**EXERCISE OBJECTIVE:** List every date given in the JIRA comment on KAFKA-1655, each with its time of day, in the order in which they appear.

**SELECTED TEXT:**
[jira] [Commented] (KAFKA-1655) Allow high performance SimpleConsumer use cases to still work with new Kafka 0.9 consumer APIs

Valentin (JIRA) Sun, 28 Sep 2014 15:49:58 -0700

    [ 
https://issues.apache.org/jira/browse/KAFKA-1655?page=com.atlassian.jira.plugin.system.issuetabpanels:comment-tabpanel&focusedCommentId=14151249#comment-14151249
 ]


Valentin commented on KAFKA-1655:
---------------------------------

mailing list thread which led to the creation of this ticket:
{code}
On Sat, 27 Sep 2014 08:31:01 -0700, Jun Rao <jun...@gmail.com> wrote:
> Valentin,
> 
> That's a good point. We don't have this use case in mind when designing the
> new consumer api. A straightforward implementation could be removing the
> locally cached topic metadata for unsubscribed topics. It's probably
> possible to add a config value to avoid churns in caching the metadata.
> Could you file a jira so that we can track this?
> 
> Thanks,
> 
> Jun
> 
> On Thu, Sep 25, 2014 at 4:19 AM, Valentin <kafka-9999...@sblk.de> wrote:
> 
>>
>> Hi Jun, Hi Guozhang,
>>
>> hm, yeah, if the subscribe/unsubscribe is a smart and lightweight
>> operation this might work. But if it needs to do any additional calls to
>> fetch metadata during a subscribe/unsubscribe call, the overhead could
>> get
>> quite problematic. The main issue I still see here is that an additional
>> layer is added which does not really provide any benefit for a use case
>> like mine.

**GIVEN MATERIAL:**
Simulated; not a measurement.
{"material": "amorphous Zr₀.₇Nb₀.₃O₁.₃₁N₀.₅₆ on 4H-SiC", "family": "amorphous insulators on GaN and silicon carbide", "design": {"channel": "4H-SiC", "host": "Zr", "guest": "Nb", "share": 0.3, "nitrogen": 0.3}, "what": "one periodic stack of amorphous Zr₀.₇Nb₀.₃O₁.₃₁N₀.₅₆ and 4H-SiC(0001), with two interfaces", "formula": "Nb10Zr24C120H24N22O52Si120", "method": "Quenched from the melt with the learned potential PET-MAD, and partly relaxed in r²SCAN with the channel's inner planes held. The barriers use this stack's line-up, HSE06 edges for the channel, and dielectric-dependent PBE0 edges for the vibrating glass. The channel is two mirrored halves, whose backs are capped with hydrogen and face each other across a gap.", "check_against_measurements": {"summary": "Barriers for holes were compared with 18 photoemission values from three groups, mostly of simple oxides on GaN. A change of insulator within one group's values was 0.63 eV off, against 1.03 eV for predicting no change, but among the metal oxides alone it was hardly better than predicting no change. Barriers for electrons failed the same check (1.6 eV off, no better than no change), and oxynitrides, the interface's own dipole and the other properties are unchecked.", "properties": {"barrier for holes": {"bar": "missed, with an error in a change of 0.63 eV, where 0.5 was allowed and predicting no change gives 1.03", "least_change_taken_as_resolved": "0.65 eV"}}, "failed": {"barrier for electrons": "an error in a change of 1.63 eV, against a bar of 0.50 and 1.60 for predicting no change"}}, "known_limit": "Against 12 measured cases on GaN and SiC, ten of this method's conduction edges were within about 0.8 eV, as often high as low. MgO's was about 3 eV too low, and that of an oxide of Al and Ti 1.5 eV too high. So a change in the barrier for electrons between insulators was no better than predicting none.", "caveats": ["By our own rule, a cell is partly crystallised if its cations' strongest Bragg peak is over half a perfect crystal's. Glassy ones have 0.15 to 0.4 of it, and some lie between.", "The hybrid's gaps of these glasses can miss those of real films by about 2 eV either way. Silica's is 9.9 eV against a measured 8.9 (Afanas'ev and Stesmans, 2000), and MgO's barriers on GaN are 2.3 eV for holes and 0.1 for electrons, against a measured 1.2 and 2.8 (Supardan and colleagues, 2019)."], "quench_ps": 13.8, "partly_crystallised": false, "strongest_bragg_peak_of_the_cations": 0.276, "barriers_ev": {"electrons": -0.961, "holes": 1.247}, "r2scan_gap_at_one_k_point_ev": 1.219, "largest_force_left_ev_angstrom": 0.277, "structure_from_learned_potential": {"lattice_angstrom": [[9.228, 5.328, 0.0], [-9.228, 5.328, 0.0], [0.0, 0.0, 43.888]], "sites_fractional": [["Si", 0.9992, 0.5067, 0.6255], ["Si", 0.1646, 0.8383, 0.6275], ["Si", 0.0034, 0.0067, 0.6239], ["Si", 0.1646, 0.3384, 0.6265], ["Si", 0.3322, 0.668, 0.625], ["Si", 0.3335, 0.1722, 0.6266], ["Si", 0.5035, 0.5069, 0.6249], ["Si", 0.6682, 0.84, 0.6247], ["Si", 0.4992, 0.0084, 0.6247], ["Si", 0.6655, 0.3441, 0.6255], ["Si", 0.8324, 0.6738, 0.6227], ["Si", 0.8324, 0.1788, 0.6254], ["C", 0.1677, 0.6728, 0.6115], ["C", 0.3311, 0.004, 0.6115], ["C", 0.169, 0.1739, 0.611], ["C", 0.3338, 0.503, 0.611], ["C", 0.4993, 0.8388, 0.6113], ["C", 0.4971, 0.3383, 0.6107], ["C", 0.6656, 0.6728, 0.6095], ["C", 0.8342, 0.0083, 0.611], ["C", 0.665, 0.1733, 0.6105], ["C", 0.8342, 0.5066, 0.6098], ["C", 0.0019, 0.839, 0.61], ["C", 0.0003, 0.3401, 0.6107], ["Si", 0.1667, 0.6679, 0.5678], ["Si", 0.3326, 0.0005, 0.5678], ["Si", 0.1676, 0.1684, 0.5677], ["Si", 0.3331, 0.5, 0.5676], ["Si", 0.4998, 0.8343, 0.5675], ["Si", 0.4991, 0.3339, 0.5676], ["Si", 0.6661, 0.6674, 0.5668], ["Si", 0.8334, 0.0016, 0.5675], ["Si", 0.6664, 0.1678, 0.5674], ["Si", 0.8335, 0.5007, 0.5672], ["Si", 0.001, 0.8342, 0.5671], ["Si", 1.0, 0.3343, 0.5676], ["C", 0.1667, 0.5, 0.5528], ["C", 0.3333, 0.8333, 0.5528], ["C", 0.1667, 1.0, 0.5528], ["C", 0.3333, 0.3333, 0.5528], ["C", 0.5, 0.6667, 0.5528], ["C", 0.5, 0.1667, 0.5528], ["C", 0.6667, 0.5, 0.5528], ["C", 0.8333, 0.8333, 0.5528], ["C", 0.6667, 1.0, 0.5528], ["C", 0.8333, 0.3333, 0.5528], ["C", 0.0, 0.6667, 0.5528], ["C", 0.0, 0.1667, 0.5528], ["Si", 0.1667, 0.5, 0.5097], ["Si", 0.3333, 0.8333, 0.5097], ["Si", 0.1667, 1.0, 0.5097], ["Si", 0.3333, 0.3333, 0.5097], ["Si", 0.5, 0.6667, 0.5097], ["Si", 0.5, 0.1667, 0.5097], ["Si", 0.6667, 0.5, 0.5097], ["Si", 0.8333, 0.8333, 0.5097], ["Si", 0.6667, 1.0, 0.5097], ["Si", 0.8333, 0.3333, 0.5097], ["Si", 0.0, 0.6667, 0.5097], ["Si", 0.0, 0.1667, 0.5097], ["C", 0.1667, 0.6667, 0.4953], ["C", 0.3333, 0.0, 0.4953], ["C", 0.1667, 0.1667, 0.4953], ["C", 0.3333, 0.5, 0.4953], ["C", 0.5, 0.8333, 0.4953], ["C", 0.5, 0.3333, 0.4953], ["C", 0.6667, 0.6667, 0.4953], ["C", 0.8333, 0.0, 0.4953], ["C", 0.6667, 0.1667, 0.4953], ["C", 0.8333, 0.5, 0.4953], ["C", 0.0, 0.8333, 0.4953], ["C", 0.0, 0.3333, 0.4953], ["Si", 0.1667, 0.6667, 0.4523], ["Si", 0.3333, 0.0, 0.4523], ["Si", 0.1667, 0.1667, 0.4523], ["Si", 0.3333, 0.5, 0.4523], ["Si", 0.5, 0.8333, 0.4523], ["Si", 0.5, 0.3333, 0.4523], ["Si", 0.6667, 0.6667, 0.4523], ["Si", 0.8333, 0.0, 0.4523], ["Si", 0.6667, 0.1667, 0.4523], ["Si", 0.8333, 0.5, 0.4523], ["Si", 0.0, 0.8333, 0.4523], ["Si", 0.0, 0.3333, 0.4523], ["C", 1.0, 0.5, 0.4381], ["C", 0.1667, 0.8333, 0.4381], ["C", 0.0, 0.0, 0.4381], ["C", 0.1667, 0.3333, 0.4381], ["C", 0.3333, 0.6667, 0.4381], ["C", 0.3333, 0.1667, 0.4381], ["C", 0.5, 0.5, 0.4381], ["C", 0.6667, 0.8333, 0.4381], ["C", 0.5, 1.0, 0.4381], ["C", 0.6667, 0.3333, 0.4381], ["C", 0.8333, 0.6667, 0.4381], ["C", 0.8333, 0.1667, 0.4381], ["Si", 1.0, 0.5, 0.3949], ["Si", 0.1667, 0.8333, 0.3949], ["Si", 0.0, 0.0, 0.3949], ["Si", 0.1667, 0.3333, 0.3949], ["Si", 0.3333, 0.6667, 0.3949], ["Si", 0.3333, 0.1667, 0.3949], ["Si", 0.5, 0.5, 0.3949], ["Si", 0.6667, 0.8333, 0.3949], ["Si", 0.5, 1.0, 0.3949], ["Si", 0.6667, 0.3333, 0.3949], ["Si", 0.8333, 0.6667, 0.3949], ["Si", 0.8333, 0.1667, 0.3949], ["C", 0.1667, 0.6667, 0.3806], ["C", 0.3333, 0.0, 0.3806], ["C", 0.1667, 0.1667, 0.3806], ["C", 0.3333, 0.5, 0.3806], ["C", 0.5, 0.8333, 0.3806], ["C", 0.5, 0.3333, 0.3806], ["C", 0.6667, 0.6667, 0.3806], ["C", 0.8333, 0.0, 0.3806], ["C", 0.6667, 0.1667, 0.3806], ["C", 0.8333, 0.5, 0.3806], ["C", 0.0, 0.8333, 0.3806], ["C", 0.0, 0.3333, 0.3806], ["H", 0.1667, 0.6667, 0.3562], ["H", 0.3333, 0.0, 0.3562], ["H", 0.1667, 0.1667, 0.3562], ["H", 0.3333, 0.5, 0.3562], ["H", 0.5, 0.8333, 0.3562], ["H", 0.5, 0.3333, 0.3562], ["H", 0.6667, 0.6667, 0.3562], ["H", 0.8333, 0.0, 0.3562], ["H", 0.6667, 0.1667, 0.3562], ["H", 0.8333, 0.5, 0.3562], ["H", 0.0, 0.8333, 0.3562], ["H", 0.0, 0.3333, 0.3562], ["Si", 0.0016, 0.5005, 0.9998], ["Si", 0.1708, 0.8328, 0.9998], ["Si", 0.0016, 0.9982, 0.0008], ["Si", 0.1692, 0.3322, 0.9999], ["Si", 0.3342, 0.665, 0.9998], ["Si", 0.3359, 0.1673, 0.0008], ["Si", 0.5025, 0.4998, 0.9996], ["Si", 0.6663, 0.8305, 0.0011], ["Si", 0.5029, 0.9971, 0.0005], ["Si", 0.6706, 0.3317, 0.9991], ["Si", 0.8325, 0.6628, 0.0], ["Si", 0.8367, 0.1653, 0.9994], ["C", 0.1686, 0.6659, 0.0143], ["C", 0.3363, 0.9995, 0.0144], ["C", 0.1683, 0.1665, 0.0147], ["C", 0.3342, 0.499, 0.0139], ["C", 0.4994, 0.8306, 0.0149], ["C", 0.5042, 0.3332, 0.0141], ["C", 0.6681, 0.6659, 0.0149], ["C", 0.8341, 0.9988, 0.0144], ["C", 0.6697, 0.1652, 0.0135], ["C", 0.8346, 0.4974, 0.0145], ["C", 0.0021, 0.831, 0.0136], ["C", 0.0019, 0.3327, 0.0136], ["Si", 0.167, 0.6666, 0.0572], ["Si", 0.3338, 0.9998, 0.0574], ["Si", 0.1671, 0.167, 0.0575], ["Si", 0.3334, 0.4999, 0.0571], ["Si", 0.4994, 0.8326, 0.0576], ["Si", 0.5012, 0.3335, 0.0571], ["Si", 0.6668, 0.6664, 0.0574], ["Si", 0.8333, 1.0, 0.0574], ["Si", 0.6673, 0.1667, 0.0571], ["Si", 0.8333, 0.4994, 0.0572], ["Si", 0.0004, 0.8327, 0.057], ["Si", 0.0003, 0.3333, 0.057], ["C", 0.1667, 0.5, 0.0716], ["C", 0.3333, 0.8333, 0.0716], ["C", 0.1667, 1.0, 0.0716], ["C", 0.3333, 0.3333, 0.0716], ["C", 0.5, 0.6667, 0.0716], ["C", 0.5, 0.1667, 0.0716], ["C", 0.6667, 0.5, 0.0716], ["C", 0.8333, 0.8333, 0.0716], ["C", 0.6667, 1.0, 0.0716], ["C", 0.8333, 0.3333, 0.0716], ["C", 0.0, 0.6667, 0.0716], ["C", 0.0, 0.1667, 0.0716], ["Si", 0.1667, 0.5, 0.1147], ["Si", 0.3333, 0.8333, 0.1147], ["Si", 0.1667, 1.0, 0.1147], ["Si", 0.3333, 0.3333, 0.1147], ["Si", 0.5, 0.6667, 0.1147], ["Si", 0.5, 0.1667, 0.1147], ["Si", 0.6667, 0.5, 0.1147], ["Si", 0.8333, 0.8333, 0.1147], ["Si", 0.6667, 1.0, 0.1147], ["Si", 0.8333, 0.3333, 0.1147], ["Si", 0.0, 0.6667, 0.1147], ["Si", 0.0, 0.1667, 0.1147], ["C", 0.1667, 0.6667, 0.1291], ["C", 0.3333, 0.0, 0.1291], ["C", 0.1667, 0.1667, 0.1291], ["C", 0.3333, 0.5, 0.1291], ["C", 0.5, 0.8333, 0.1291], ["C", 0.5, 0.3333, 0.1291], ["C", 0.6667, 0.6667, 0.1291], ["C", 0.8333, 0.0, 0.1291], ["C", 0.6667, 0.1667, 0.1291], ["C", 0.8333, 0.5, 0.1291], ["C", 0.0, 0.8333, 0.1291], ["C", 0.0, 0.3333, 0.1291], ["Si", 0.1667, 0.6667, 0.1721], ["Si", 0.3333, 0.0, 0.1721], ["Si", 0.1667, 0.1667, 0.1721], ["Si", 0.3333, 0.5, 0.1721], ["Si", 0.5, 0.8333, 0.1721], ["Si", 0.5, 0.3333, 0.1721], ["Si", 0.6667, 0.6667, 0.1721], ["Si", 0.8333, 0.0, 0.1721], ["Si", 0.6667, 0.1667, 0.1721], ["Si", 0.8333, 0.5, 0.1721], ["Si", 0.0, 0.8333, 0.1721], ["Si", 0.0, 0.3333, 0.1721], ["C", 1.0, 0.5, 0.1863], ["C", 0.1667, 0.8333, 0.1863], ["C", 0.0, 0.0, 0.1863], ["C", 0.1667, 0.3333, 0.1863], ["C", 0.3333, 0.6667, 0.1863], ["C", 0.3333, 0.1667, 0.1863], ["C", 0.5, 0.5, 0.1863], ["C", 0.6667, 0.8333, 0.1863], ["C", 0.5, 1.0, 0.1863], ["C", 0.6667, 0.3333, 0.1863], ["C", 0.8333, 0.6667, 0.1863], ["C", 0.8333, 0.1667,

**EXERCISE OUTPUT:**
- Sun, 28 Sep 2014, 15:49:58 -0700
- Sat, 27 Sep 2014, 08:31:01 -0700
- Thu, Sep 25, 2014, 4:19 AM